Repeat only the lines running from the beginning of the material through the line that contains "Within r2SCAN+rVV10, Ga".

+++ SOURCE RECORDS

DFT results

We ran PBEsol on Ni12AlSi3 (space group P4/mmm) (+3% uniaxial strain along [001]) and found that its mean atomic volume is 10.6 Å³ per atom.
When LuScNb2Si2 (space group Ima2) is calculated with r²SCAN, the mean atomic volume is 19.1 Å³ per atom.
When BaRhSO6 (space group P312) is calculated with PBEsol, the mean atomic volume is 13.2 Å³ per atom.
We ran PBEsol on TiRuRhAl (space group F-43m) (-1.2% (110) biaxial strain) and found that its mean atomic volume is 13.4 Å³ per atom.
| Crystal | Symmetry | System | Theory | Volume [Å³ per atom] |
|---|---|---|---|---|
| Ga3 In1 N1 Sb3 | Cm | - | MACE-MPA-0 (machine-learned potential) | 24 |
| S1 Se2 Sn2 | Pm | - | LDA | 24 |
| Ge1 Zn2 | Fm-3m | - | GGA-PBEsol | 17 |
| Br1 Cl1 H4 O2 Sr1 | Cm | - | MS1 | 19 |
| Cr2 Hf6 In3 Nb1 | Cmmm | - | GGA-PBEsol | 19 |
| K2HgBr2Cl2 | C2/m | - | GGA-PBEsol | 31 |
| cubic perovskite BaMoO3 | - | [001] axis strained uniaxially by -0.5% | HSE12s | 13 |
| Ag1 Cu2 Fr1 Se1 Te1 | Cm | (1+1) SL | GGA-PBEsol | 33 |
| As3 In7 P2 Sb2 | R3m | - | GGA-PBEsol | 29 |
| A15 Nb3Te | - | - | PET-OMAD-S (machine-learned potential) | 18 |
| Pt2 S2 Se4 Ti1 | C2/m | - | LDA | 19 |
| As4 Be1 Ge1 Mn1 Si1 | I-4 | - | HSE06 | 21 |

DFT results

A neutral P-on-Al antisite defect (P_Al) in AlGaNP [R3m, rhombohedral] (28-atom simulation cell, with respect to the elemental phases) was studied in PBE+D4 (remark: doubtful: it includes the strain energy of another functional's geometry), where its formation energy equals 1.75 eV.

Within r2SCAN+rVV10, Ga substituting for Si (site 2 of 3) in Pt2Pd2GeSi3 [Pm] (16.7% Ga) is found to have a density of states within about 0.4 eV of the Fermi level of 0.230 states/eV per atom.

When SrFCl (P4/nmm) is measured, a = 4.126, c = 6.958 Å. Within DFT (PBE), matlockite-type SrFCl [P4/nmm] is found to have a lattice constant a of 4.165 Å, a lattice constant c of 7.053 Å, a density of 3.856 g/cm³, a mean distance to the nearest neighbour of 2.720 Å and a mean distance from Sr to its 4 nearest neighbours of 2.516 Å.

A neutral Ge vacancy in antifluorite Mg2Ge [Fm-3m] (24-atom cell) was studied in DFT (PBE) (remark: doubtful: the moment doesn't fit the electron count, so bands are partly filled on this k-mesh), where its theoretical gap between filled and empty levels equals 0.000 eV.

Within DFT (PBE), a neutral vacancy on the N sublattice (V_N) (next to 1 Ge and 3 Si) in GeN₈Si₅ [R3̄m, rhombohedral] (28 atoms per supercell) is found to have a theoretical widest gap near the Fermi level of 0.846 eV and a theoretical gap between filled and empty levels of 0.000 eV.

A neutral V vacancy in MoVS2Te2 [P3m1] (24-atom cell) was studied in PBE+D3(BJ), where its density of states within about 0.4 eV of the Fermi level equals 0.343 states/eV per atom, its spin polarisation near the Fermi level equals 1.55 %, its net spin moment of the cell equals 0.437 μB and its largest spin moment on one atom equals 0.124 μB.

Within r2SCAN+D3(BJ)-ATM, vacancy-ordered double perovskite rubidium hafnium chloride [Fm3̄m, cubic] (remark: doubtful: it includes the strain energy of another functional's geometry) is found to have a formation energy of -2.34 eV/atom.

As measured, ZrO2 (amorphous) has a mean surface energy of 0.7 J/m² (surface enthalpy, derived from calorimetric data). Within DFT (PBEsol), the (100) polar orthorhombic zirconia surface (13.3 Å slab) (remark: doubtful: it includes the strain energy of another functional's geometry) is found to have a surface energy of 1.45 J/m2.

Ba2Fe4S3Se3 [Amm2] was studied in DFT (PBEsol) (remark: doubtful), where its lattice constant a equals 5.206 Å, its lattice constant b equals 8.755 Å and its lattice constant c equals 10.62 Å.

Within SevenNet-0 (machine-learned potential), a neutral S-on-Pt antisite in HfPtSSe3 [Pm] (24-atom cell, from the pure elements) (remark: doubtful: it includes the strain energy of another functional's geometry) is found to have a formation energy of 2.28 eV.

Within SCAN, Mg₁₆NO₁₅ [Im3̄m, cubic] is found to have a largest spin moment on one atom of 0.485 μB.

Within PBE+D3(BJ), Cl₃I₃Sb₂ [P31m, trigonal] is found to have a static dielectric constant of 23.5.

++++++

• [ANSWER SECTION]
DFT results

We ran PBEsol on Ni12AlSi3 (space group P4/mmm) (+3% uniaxial strain along [001]) and found that its mean atomic volume is 10.6 Å³ per atom.
When LuScNb2Si2 (space group Ima2) is calculated with r²SCAN, the mean atomic volume is 19.1 Å³ per atom.
When BaRhSO6 (space group P312) is calculated with PBEsol, the mean atomic volume is 13.2 Å³ per atom.
We ran PBEsol on TiRuRhAl (space group F-43m) (-1.2% (110) biaxial strain) and found that its mean atomic volume is 13.4 Å³ per atom.
| Crystal | Symmetry | System | Theory | Volume [Å³ per atom] |
|---|---|---|---|---|
| Ga3 In1 N1 Sb3 | Cm | - | MACE-MPA-0 (machine-learned potential) | 24 |
| S1 Se2 Sn2 | Pm | - | LDA | 24 |
| Ge1 Zn2 | Fm-3m | - | GGA-PBEsol | 17 |
| Br1 Cl1 H4 O2 Sr1 | Cm | - | MS1 | 19 |
| Cr2 Hf6 In3 Nb1 | Cmmm | - | GGA-PBEsol | 19 |
| K2HgBr2Cl2 | C2/m | - | GGA-PBEsol | 31 |
| cubic perovskite BaMoO3 | - | [001] axis strained uniaxially by -0.5% | HSE12s | 13 |
| Ag1 Cu2 Fr1 Se1 Te1 | Cm | (1+1) SL | GGA-PBEsol | 33 |
| As3 In7 P2 Sb2 | R3m | - | GGA-PBEsol | 29 |
| A15 Nb3Te | - | - | PET-OMAD-S (machine-learned potential) | 18 |
| Pt2 S2 Se4 Ti1 | C2/m | - | LDA | 19 |
| As4 Be1 Ge1 Mn1 Si1 | I-4 | - | HSE06 | 21 |

DFT results

A neutral P-on-Al antisite defect (P_Al) in AlGaNP [R3m, rhombohedral] (28-atom simulation cell, with respect to the elemental phases) was studied in PBE+D4 (remark: doubtful: it includes the strain energy of another functional's geometry), where its formation energy equals 1.75 eV.

Within r2SCAN+rVV10, Ga substituting for Si (site 2 of 3) in Pt2Pd2GeSi3 [Pm] (16.7% Ga) is found to have a density of states within about 0.4 eV of the Fermi level of 0.230 states/eV per atom.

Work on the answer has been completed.